My domain is:aspirezone.qa
I ran this command:
It produced this output:
My web server is (include version):
The operating system my web server runs on is (include version):
My hosting provider, if applicable, is:
I can login to a root shell on my machine (yes or no, or I don't know):
I'm using a control panel to manage my site (no, or provide the name and version of the control panel):
The version of my client is (e.g. output of certbot --version or certbot-auto --version if you're using Certbot):
Why do you need to download these certs to begin with? Especially intermediates are supplied as chain with every certificate issuance. And if it's about cert pinning: never pin intermediate certificates!

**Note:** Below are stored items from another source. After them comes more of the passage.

compound  case  method  shortest Ir-C distance (center to ligand) [Å]  longest Ir-C distance (center to ligand) [Å]  smallest C-Ir-C angle [degrees]  largest C-Ir-C angle [degrees]  smallest C-Ir-allyl angle [degrees]  largest C-Ir-allyl angle [degrees]
gaseous Ir(allyl)(CO)3  name: (allyl)tricarbonyliridium  ωB97X-D3(BJ)  1.924  2.187  95  107  107  120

Calculated properties

Formula & Symmetry & expt. & Theory & Remark & Enthalpy of formation [eV atom⁻¹] \\
\hline
Cs$_{3}$H$_{2}$F & Cmmm & - & PBEsol & - & -1.02 \\
Cr$_{2}$TaWN$_{4}$ & P3m1 & - & PET-OMat-S (machine-learned potential) & - & -0.51 \\
Cd$_{2}$HgZnTe$_{4}$ & Cm & - & WC & doubtful: it includes the strain energy of another functional's geometry & -0.21 \\
Sn$_{2}$Nb$_{2}$O$_{7}$ & C2/m & - & LDA & - & -2.54 \\
Sc2CoSiGe & C2/m & - & SevenNet-l3i5 (machine-learned potential) & - & -0.87 \\
sodium hydrogen sulfide & P2$_{1}$/m & NaHS (R-3m): formation enthalpy = -56.5 kcal/mol, or -0.817 eV/atom (298 K) & RPA@r2SCAN & doubtful: it includes the strain energy of another functional's geometry & -0.89 \\
Ga5Al2N5Sb2 & R3m & - & PBEsol & - & -0.46 \\
Sn3PtS3Se5 & P3m1 & - & HSE06 & doubtful: it includes the strain energy of another functional's geometry & -0.38 \\
Ta$_{3}$PbC & Cmcm & - & HSE06 & - & -0.20 \\
HfZrW2C2N2 & C2/m & - & r²SCAN & - & -0.62 \\
CdPb4SSe4 & I4/m & - & rSCAN & doubtful: it includes the strain energy of another functional's geometry & -0.67 \\
Y$_{5}$Zn$_{3}$ & P6$_{3}$/mcm & - & OFR2 & doubtful: it includes the strain energy of another functional's geometry & -0.20 \\
TiGeSeTe$_{3}$ & Cmc2$_{1}$ & - & rev-vdW-DF2 & - & -0.46 \\
HfAg$_{3}$ & Pm$\bar{3}$m & - & r²SCAN & - & 0.25 \\
BiTeS & C2/m & - & rVV10 & doubtful: it includes the strain energy of another functional's geometry & -0.28 \\
Sc$_{2}$Ag$_{2}$Cu$_{2}$InSn & P$\bar{4}$m2 & - & r²SCAN & - & -0.32 \\
BaHg2 & Imma & - & PET-MAD-S 1.6 (machine-learned potential) & - & -0.57 \\
La$_{3}$Cu$_{2}$Li$_{4}$ & C2/m & - & PBEsol & - & 0.05 \\
Nb$_{4}$C$_{3}$P & R$\bar{3}$m & - & PBEsol & - & -0.67 \\
Sr$_{5}$N$_{2}$Se$_{2}$ & C2/m & - & HSE06 & - & -1.22 \\
Cs$_{4}$RhO$_{4}$ & C2/m & - & PBEsol & - & -1.19 \\
P$_{2}$S$_{7}$ & P$\bar{1}$ & - & SG4 & doubtful: it includes the strain energy of another functional's geometry & -0.11 \\
Au6In2Ge & C2/m & - & SG4 & doubtful: it includes the strain energy of another functional's geometry & -0.08 \\
Al8As7Sb & I-42m & - & r2SCAN+rVV10 & doubtful: it includes the strain energy of another functional's geometry & -0.55 \\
When Al$_{2}$LaGe$_{2}$ [No. 164] is calculated with r2SCAN, the interband contribution to ε$_{2}$ at 0.5 eV is 7.2, the interband contribution to ε$_{2}$ at 0.75 eV is 20, the interband contribution to ε$_{2}$ at 1 eV is 15, the interband contribution to ε$_{2}$ at 1.25 eV is 11, the interband contribution to ε$_{2}$ at 1.5 eV is 7.7 and the interband contribution to ε$_{2}$ at 2 eV is 14. When PdPtTe4 [P2/m] is calculated with r²SCAN+rVV10, the interband contribution to ε$_{2}$ at 3 eV is 8.1 and the interband contribution to ε$_{2}$ at 5 eV is 4.8. When Zn$_{13}$Mo [No. 12] is calculated with r2SCAN, the interband contribution to ε$_{2}$ at 3 eV is 28 and the interband contribution to ε$_{2}$ at 5 eV is 5.8. When IrRu$_{2}$HfB [No. 123] is calculated with r2SCAN, the interband contribution to ε$_{2}$ at 0.5 eV is 19, the interband contribution to ε$_{2}$ at 0.75 eV is 18, the interband contribution to ε$_{2}$ at 1 eV is 20, the interband contribution to ε$_{2}$ at 1.25 eV is 13, the interband contribution to ε$_{2}$ at 1.5 eV is 10 and the interband contribution to ε$_{2}$ at 2 eV is 14.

Calculated properties

MS1 predicts that diplatinum silicide [I4/mmm, tetragonal] ((100) plane strained biaxially by +2.4%) has a N(E) within ~0.2 eV of EF of 0.249 states/eV per atom, a mean Fermi velocity ⟨vF⟩ of 10.84 10⁵ m/s, an E_strain of 13.41 meV atom⁻¹ and an average in-plane stress (tensile positive) of 5.254 GPa.
WC gives Nb2V3Al [R-3m, rhombohedral] a N(E) within ~0.2 eV of EF of 1.060 states/eV per atom.
SCAN+rVV10 gives Hf3Bi [Pm-3n, cubic] (in the unit cell of Nb3Bi) a N(E) within ~0.2 eV of EF of 1.010 states/eV per atom.
DFT (LDA) gives Sr2ZrNbO6 [Pm, monoclinic] (in the unit cell of Sr2ZrTiO6) a N(E) within ~0.2 eV of EF of 0.359 states/eV per atom.
hybrid DFT (HSE06) predicts that TaMo2N [C2/m, monoclinic] has a N(E) within ~0.2 eV of EF of 0.384 states/eV per atom, a mean Fermi velocity ⟨vF⟩ of 6.392 10⁵ m/s, a Voigt–Reuss–Hill shear modulus of 135.9 GPa, a Young's modulus E in the Hill approximation of 355.3 GPa, a ν (Hill average) of 0.307 and an aggregate compressional wave velocity VP of 6.364 km s⁻¹.
mBEEF gives LaYAuGe [Amm2] a N(E) within ~0.2 eV of EF of 0.597 states/eV per atom and a mean Fermi velocity ⟨vF⟩ of 2.978 10⁵ m/s.
r2SCAN+rVV10+SOC gives Ta3Tl [P4/mmm] (at 3 GPa) a N(E) within ~0.2 eV of EF of 0.493 states/eV per atom and a mean Fermi velocity ⟨vF⟩ of 3.767 10⁵ m/s.
DFT (r2SCAN) predicts that Re2CoAl3 [P4/mmm] has a N(E) within ~0.2 eV of EF of 0.743 states/eV per atom.
vdW-DF2 predicts that MoTiSiC3 [P3m1, trigonal] has a N(E) within ~0.2 eV of EF of 0.524 states/eV per atom.
vdW-DF-C09 gives TiCu5 [Cmmm] a N(E) within ~0.2 eV of EF of 0.768 states/eV per atom.
hybrid DFT (HSE06) predicts that W2MnRu [Fm-3m, cubic] has a N(E) within ~0.2 eV of EF of 0.707 states/eV per atom, a spin polarisation of the electronic states near the Fermi level of 14.60 % and a maximum atom-resolved spin moment of 3.454 μB.
N12 predicts that CaAuB [P-6m2, hexagonal] (in the unit cell of CaIrB) has a N(E) within ~0.2 eV of EF of 0.581 states/eV per atom, a Drude ħω_p (rms average over x, y and z) of 6.899 eV, a free-carrier plasma energy in the ab plane of 8.242 eV, a c-axis Drude plasma frequency of 2.639 eV, a ⟨ρλ⟩ (orientational average) of 8.585 10⁻¹⁶ Ω m² and a basal-plane resistivity scaling figure of merit (ρ0λ) of 6.339 10⁻¹⁶ Ω m².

PBE+U gives Sr2Lu2Mn4O11 (space group Cmmm) a calculated band gap on the k-point mesh, which may exceed the true gap (0 if below 0.1 eV) of 0.12 eV.
DFT (r2SCAN) gives KCoGe2O6 (space group C2/c) a calculated band gap on the k-point mesh, which may exceed the true gap (0 if below 0.1 eV) of 1.15 eV.
PBE+U predicts that Eu2Nd3Hg3 (space group P63/mcm) (remark: 4f levels left out) has a calculated band gap on the k-point mesh, which may exceed the true gap (0 if below 0.1 eV) of 0.00 eV.
PBE+U predicts that V9Ag3O16 (space group P-4m2) has a calculated band gap on the k-point mesh, which may exceed the true gap (0 if below 0.1 eV) of 0.00 eV.
PBE+U predicts that Ba2CrV2O9 (space group P2_1) has a calculated band gap on the k-point mesh, which may exceed the true gap (0 if below 0.1 eV) of 1.01 eV.
DFT (r2SCAN) gives K4FeNi3F12 (space group Cmmm) a calculated band gap on the k-point mesh, which may exceed the true gap (0 if below 0.1 eV) of 0.00 eV.
DFT (r2SCAN) predicts that Sr3Ni10O17 (space group C2/m) has a calculated band gap on the k-point mesh, which may exceed the true gap (0 if below 0.1 eV) of 0.00 eV.
PBE+U predicts that KScNiF6 (space group Imma) has a calculated band gap on the k-point mesh, which may exceed the true gap (0 if below 0.1 eV) of 5.30 eV.
DFT-PBE predicts that ErMn6Sn6 (space group P6/mmm) (remark: 4f levels left out) has a calculated band gap on the k-point mesh, which may exceed the true gap (0 if below 0.1 eV) of 0.00 eV.
DFT-PBE predicts that CaCo9Cd2 (space group P4/mbm) has a calculated band gap on the k-point mesh, which may exceed the true gap (0 if below 0.1 eV) of 0.00 eV.
PBE+U predicts that BaNi2Hf2O8 (space group R-3) has a calculated band gap on the k-point mesh, which may exceed the true gap (0 if below 0.1 eV) of 1.62 eV.
PBE+U gives Er4GdAl15 (space group R-3m) (remark: 4f levels left out) a calculated band gap on the k-point mesh, which may exceed the true gap (0 if below 0.1 eV) of 0.00 eV.
PBE+U predicts that Na3Tl3CoO4 (space group P63mc) has a calculated band gap on the k-point mesh, which may exceed the true gap (0 if below 0.1 eV) of 0.98 eV.
DFT (r2SCAN) predicts that KNaMnO3 (space group Cmcm) has a calculated band gap on the k-point mesh, which may exceed the true gap (0 if below 0.1 eV) of 1.21 eV.
PBE+U predicts that Li2Cr3OsO8 (space group R3m) has a calculated band gap on the k-point mesh, which may exceed the true gap (0 if below 0.1 eV) of 1.06 eV.
DFT (r2SCAN) gives K2MnFeF6 (space group P2_1/m) a calculated band gap on the k-point mesh, which may exceed the true gap (0 if below 0.1 eV) of 1.31 eV.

Calculated properties

Al5SbPAs3 (Cm) | DFT-r2SCAN (remark: doubtful: it includes the strain energy of another functional's geometry) | mixing enthalpy with respect to Cm Al$_5$P$_2$As$_3$ and Cm Al$_5$Sb$_2$As$_3$: 11.34 meV/atom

First-principles data

| Crystal | Symmetry | Case | Functional | Result | measured |
|---|---|---|---|---|---|
| PdTl₂Po₂ | Pbam | - | r2SCAN+rVV10 | width of the hyperbolic range of photon energy 0.00 eV; chroma C* 4; lightness L* 75; redness a* 3; yellowness b* 3; least plasma energy over polarisations 2.05 eV | - |
| Li9Cr2F15 | C2/m | - | r2SCAN+U | computed band gap 4.08 eV | - |
| VO₂F | P1 | - | hybrid DFT (HSE06) | computed least direct gap 3.17 eV | - |
| BaLaAgTe₃ | Cmcm | - | hybrid DFT (HSE06) | computed least direct gap 1.86 eV | - |
| GeSi | P6₃mc | - | hybrid DFT (HSE06) | formation energy 0.02 eV per atom | - |
| SrBi2O4 | C2/m | - | r2SCAN+rVV10 | density 7.61 g/cm³; energy above competing phases -24 meV/atom; cohesive energy 4.54 eV/atom | density = 7.392 g/cm³ (from XRD lattice parameters) |
| ZrCl₃ | P6₃/mcm | - | HSE06+D3 | formation energy -1.98 eV per atom | ZrCl3 (phase not stated): formation enthalpy = -171 kcal/mol (298 K) |
| Fe3C | P6322 | - | r2SCAN, from the Fermi surface | mean plasma frequency 3.70 eV | - |
| inverse perovskite LiBaF₃ | - | - | r2SCAN, Reuss's bound at 300 K | Reuss bulk modulus at 300 K by r2SCAN 70.9 GPa | bulk modulus = 75.9 GPa (powder, equation of state from high-pressure diffraction) |
| Li₂WO₄(II) | - | - | Boltzmann equation in r2SCAN | share of the lattice thermal conductivity that is tunnelling between modes at 300 K by the Boltzmann equation in r2SCAN 21 %; mean width of the phonons, as a share of their frequency, at 300 K by the Boltzmann equation in r2SCAN 3.0 % | - |
| Li₂CN₂ | I4/mmm | - | hybrid DFT (HSE06) | computed least direct gap 4.98 eV | - |
| TaRu₃C(100) | Pm-3m | another cut | DFT-PBEsol | surface energy 2.24 J/m² | - |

Computed values

cubic InN, +2% uniaxial strain along [111], other dimensions held by HSEsol => theoretical band gap 0.23 eV; vs measured: unstrained InN (zincblende, F-43m): band gap = 0.61 eV (direct)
Q: What does PET-OMat-S (machine-learned potential) give for Ni₂MnFe₄ (R-3m, no. 166)?
A: The average volume per atom is 11.4 Å3/atom.

Q: What does DFT-PBE give for YScO3 (P2/m) (-1% biaxial strain in the (001) plane)?
A: The average volume per atom is 12.5 Å3/atom.

Task: estimate the DFT-r2SCAN result for shandite (Pb₂Ni₃S₂).
Answer: formation enthalpy -0.39 eV per atom

Task: estimate the DFT-PBE result for Al₂CuNi₂ (I4/mmm, no. 139).
Answer: calculated bandgap 0.00 eV

Q: What does DFT (LDA) give for LaTiO2Se (P4/mmm) (on the lattice of LaTiO2S)?
A: The mean density of states in a window of roughly ±0.2 eV centred on EF is 0.374 states/eV per atom.

Q: What does DFT-PBE give for ZrPbO₃ (Pm-3m, no. 221) (with the lattice vectors of PbTiO₃) (remark: without LO-TO splitting)?
A: The top zone-centre optical mode is 756 cm^-1.

Q: What does HSE06@PBE give for PbLi₂GeS₄ (I-4, no. 82)?
A: The calculated minimum vertical band gap is 2.527 eV.

Task: estimate the rigid-ion Morse (force field) result for ZnMgO₂ (P3m1, no. 156) (at p = 16 GPa).
Answer: average volume per atom 10.1 Å3/atom

Q: What does PBE+D3(BJ) give for WMo3S8 (Cm)?
A: The ε(0) is 12.9.

Task: estimate the LAK result for Ta3VC4 (Cmmm).
Answer: mean density of states in a window of roughly ±0.4 eV centred on EF 0.359 states/eV per atom

Task: estimate the r2SCAN+D3(BJ)-ATM result for ScIn₅N₆ (P31m, no. 157).
Answer: lowest ω_opt(Γ) (< 0 if imaginary) 92.85 cm^-1

Q: What does DFT-r2SCAN give for NiPtSi₂ (Pm, no. 6) (remark: doubtful: it includes the strain energy of another functional's geometry)?
A: The formation enthalpy is -0.58 eV per atom.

There are very few situations in which you would need to download the Root Certificate. That is usually only done to construct a custom Trust Store, or writing software that analyzes Certificate chains. Almost all usage (99.99999999999%) of a Root Certificate will be "behind the scenes" via the Trust Store in the Operating System, Web Browser, or various programming language libraries.
As @Osiris noted, the relevant Intermediates are supplied as part of the certificate chain with every certificate issuance. The ACME Server supplies this on every issuance, and the ACME Clients should be downloading them on every issuance. The downloadable web versions largely exist for public verification.
Unless you are writing advanced analysis software, managing a Trust Store, trying to extend LetsEncrypt support into legacy software or auditing a suspected server compromise, you should never need to download either file manually.